Technically, this can be used to detect if this is, in the end, a PDF file. However, I don't know how many cans of worms this will also open up, as I'm not an active user of Adobe products. I can, however, attempt to implement a PR for this!

CSoellinger-IDS commented 4 years ago

Any chance to get this fixed? Cause the console version from "file-type" is getting the correct file-type (it's using npm file-type v12.xx i think).

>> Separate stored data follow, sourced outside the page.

Calculated properties

tetragonal Y₂Ni₃PtAs₄ [P4̄m2, No. 115] was studied in DFT-r2SCAN, where its yttrium electric field gradient (Vzz) equals -1.30 ×10²¹ V/m² and its asymmetry parameter η of the Y EFG tensor equals 0.44.
GeSeS [Pmm2] was studied in r2SCAN+rVV10, where its germanium electric field gradient (Vzz) equals -0.52 ×10²¹ V/m², its asymmetry parameter η of the Ge EFG tensor equals 0.45, its magnitude of CQ(Ge) equals 2.49 MHz, its maximum germanium nuclear quadrupole resonance (NQR) frequency equals 0.408 MHz, its selenium electric field gradient (Vzz) equals -49.2 ×10²¹ V/m² and its asymmetry parameter η of the Se EFG tensor equals 0.33.
trigonal CsPbScF₆ [P312, No. 149] was studied in DFT-r2SCAN, where its scandium electric field gradient (Vzz) equals 0.84 ×10²¹ V/m², its asymmetry parameter η of the Sc EFG tensor equals 0.00, its magnitude of CQ(Sc) equals 4.45 MHz, its maximum scandium nuclear quadrupole resonance (NQR) frequency equals 0.953 MHz, its fluorine electric field gradient (Vzz) equals 2.48 ×10²¹ V/m² and its asymmetry parameter η of the F EFG tensor equals 0.73.
CoO2 [Pbcn] was studied in r2SCAN+U, where its cobalt electric field gradient (Vzz) equals -1.79 ×10²¹ V/m², its asymmetry parameter η of the Co EFG tensor equals 0.94, its magnitude of CQ(Co) equals 18.2 MHz, its maximum cobalt nuclear quadrupole resonance (NQR) frequency equals 3.53 MHz, its oxygen electric field gradient (Vzz) equals 2.93 ×10²¹ V/m² and its asymmetry parameter η of the O EFG tensor equals 0.74.
monoclinic TlV₃S₅ [C2/m, No. 12] was studied in DFT-r2SCAN, where its thallium electric field gradient (Vzz) equals -6.59 ×10²¹ V/m² and its asymmetry parameter η of the Tl EFG tensor equals 0.90.
Within r2SCAN+rVV10, C18H12CoN2S2 [P21/c] is found to have a nitrogen electric field gradient (Vzz) of -6.58 ×10²¹ V/m², an asymmetry parameter η of the N EFG tensor of 0.10, a magnitude of CQ(N) of 3.25 MHz, a maximum nitrogen nuclear quadrupole resonance (NQR) frequency of 2.52 MHz, a cobalt electric field gradient (Vzz) of -15.8 ×10²¹ V/m² and an asymmetry parameter η of the Co EFG tensor of 0.61.
orthorhombic Rb₃TaTe₂Se₂ [Fmm2, No. 42] was studied in r2SCAN+rVV10, where its tantalum electric field gradient (Vzz) equals -4.00 ×10²¹ V/m², its asymmetry parameter η of the Ta EFG tensor equals 0.28, its magnitude of CQ(Ta) equals 307 MHz, its maximum tantalum nuclear quadrupole resonance (NQR) frequency equals 65.2 MHz, its tellurium electric field gradient (Vzz) equals -7.64 ×10²¹ V/m² and its asymmetry parameter η of the Te EFG tensor equals 0.89.
NdPt4Ge12 [Im-3] was studied in DFT-r2SCAN, where its neodymium electric field gradient (Vzz) equals 0.00 ×10²¹ V/m², its germanium electric field gradient (Vzz) equals 5.25 ×10²¹ V/m², its asymmetry parameter η of the Ge EFG tensor equals 0.11, its magnitude of CQ(Ge) equals 24.9 MHz and its maximum germanium nuclear quadrupole resonance (NQR) frequency equals 4.14 MHz.
tetragonal HfSnBi [P4/nmm, No. 129] was studied in r2SCAN+rVV10, where its hafnium electric field gradient (Vzz) equals -6.97 ×10²¹ V/m², its asymmetry parameter η of the Hf EFG tensor equals 0.00, its magnitude of CQ(Hf) equals 568 MHz, its maximum hafnium nuclear quadrupole resonance (NQR) frequency equals 122 MHz, its tin electric field gradient (Vzz) equals -21.4 ×10²¹ V/m² and its asymmetry parameter η of the Sn EFG tensor equals 0.00.
Within r2SCAN+rVV10, tetragonal Tl₄SeCl₂ [I4̄2d, No. 122] is found to have a thallium electric field gradient (Vzz) of -14.0 ×10²¹ V/m², an asymmetry parameter η of the Tl EFG tensor of 0.24, a selenium electric field gradient (Vzz) of -3.22 ×10²¹ V/m², an asymmetry parameter η of the Se EFG tensor of 0.00, a chlorine electric field gradient (Vzz) of 1.20 ×10²¹ V/m² and an asymmetry parameter η of the Cl EFG tensor of 0.67.
Within r2SCAN+rVV10, orthorhombic TlLuMnSe₃ [Cmcm, No. 63] is found to have a thallium electric field gradient (Vzz) of 2.87 ×10²¹ V/m², an asymmetry parameter η of the Tl EFG tensor of 0.57, a lutetium electric field gradient (Vzz) of 8.70 ×10²¹ V/m², an asymmetry parameter η of the Lu EFG tensor of 0.24, a magnitude of CQ(Lu) of 734 MHz and a maximum lutetium nuclear quadrupole resonance (NQR) frequency of 156 MHz.
cubic ScNi₄Ir [F4̄3m, No. 216] was studied in DFT-r2SCAN, where its scandium electric field gradient (Vzz) equals 0.00 ×10²¹ V/m², its nickel electric field gradient (Vzz) equals 1.29 ×10²¹ V/m², its asymmetry parameter η of the Ni EFG tensor equals 0.00, its magnitude of CQ(Ni) equals 5.04 MHz, its maximum nickel nuclear quadrupole resonance (NQR) frequency equals 2.52 MHz and its iridium electric field gradient (Vzz) equals 0.00 ×10²¹ V/m².
Within DFT-r2SCAN, Hf2ZrCoCu2Al3 [Amm2] is found to have a copper electric field gradient (Vzz) of -4.00 ×10²¹ V/m², an asymmetry parameter η of the Cu EFG tensor of 0.22, a magnitude of CQ(Cu) of 21.3 MHz and a maximum copper nuclear quadrupole resonance (NQR) frequency of 10.7 MHz.
orthorhombic Fr₂(NO₂)(NO₃) [Ima2, No. 46] was studied in DFT-r2SCAN, where its francium electric field gradient (Vzz) equals -5.07 ×10²¹ V/m² and its asymmetry parameter η of the Fr EFG tensor equals 0.27.
Y3Pd3In2Sn [Amm2] was studied in DFT-r2SCAN, where its indium electric field gradient (Vzz) equals -7.83 ×10²¹ V/m², its asymmetry parameter η of the In EFG tensor equals 0.13, its magnitude of CQ(In) equals 146 MHz, its maximum indium nuclear quadrupole resonance (NQR) frequency equals 24.3 MHz, its tin electric field gradient (Vzz) equals -9.10 ×10²¹ V/m² and its asymmetry parameter η of the Sn EFG tensor equals 0.41.
Within DFT-r2SCAN, Ba3LaTa2O9 [P-3m1] is found to have a lanthanum electric field gradient (Vzz) of -14.6 ×10²¹ V/m², an asymmetry parameter η of the La EFG tensor of 0.00, a magnitude of CQ(La) of 72.6 MHz, a maximum lanthanum nuclear quadrupole resonance (NQR) frequency of 15.5 MHz, a tantalum electric field gradient (Vzz) of 3.60 ×10²¹ V/m² and an asymmetry parameter η of the Ta EFG tensor of 0.00.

I'm using file-type as upload validator so my only two options are i am allowing AI file types too or waiting for a bugfix for this :)

Rechnung_400006880095.pdf.zip

vladfrangu commented 4 years ago

It's fixable but I have to mess around with it a lot cause of the way PDF files exist... Basically:

CSoellinger-IDS commented 4 years ago

Ok, so for now i "just" also accept AI files and hope it will be fixed anytime :) I am not familiar with the code from the file-type package, but maybe i get some time to check this problem too... based on your three steps :)

However, will be cool to get this fixed :)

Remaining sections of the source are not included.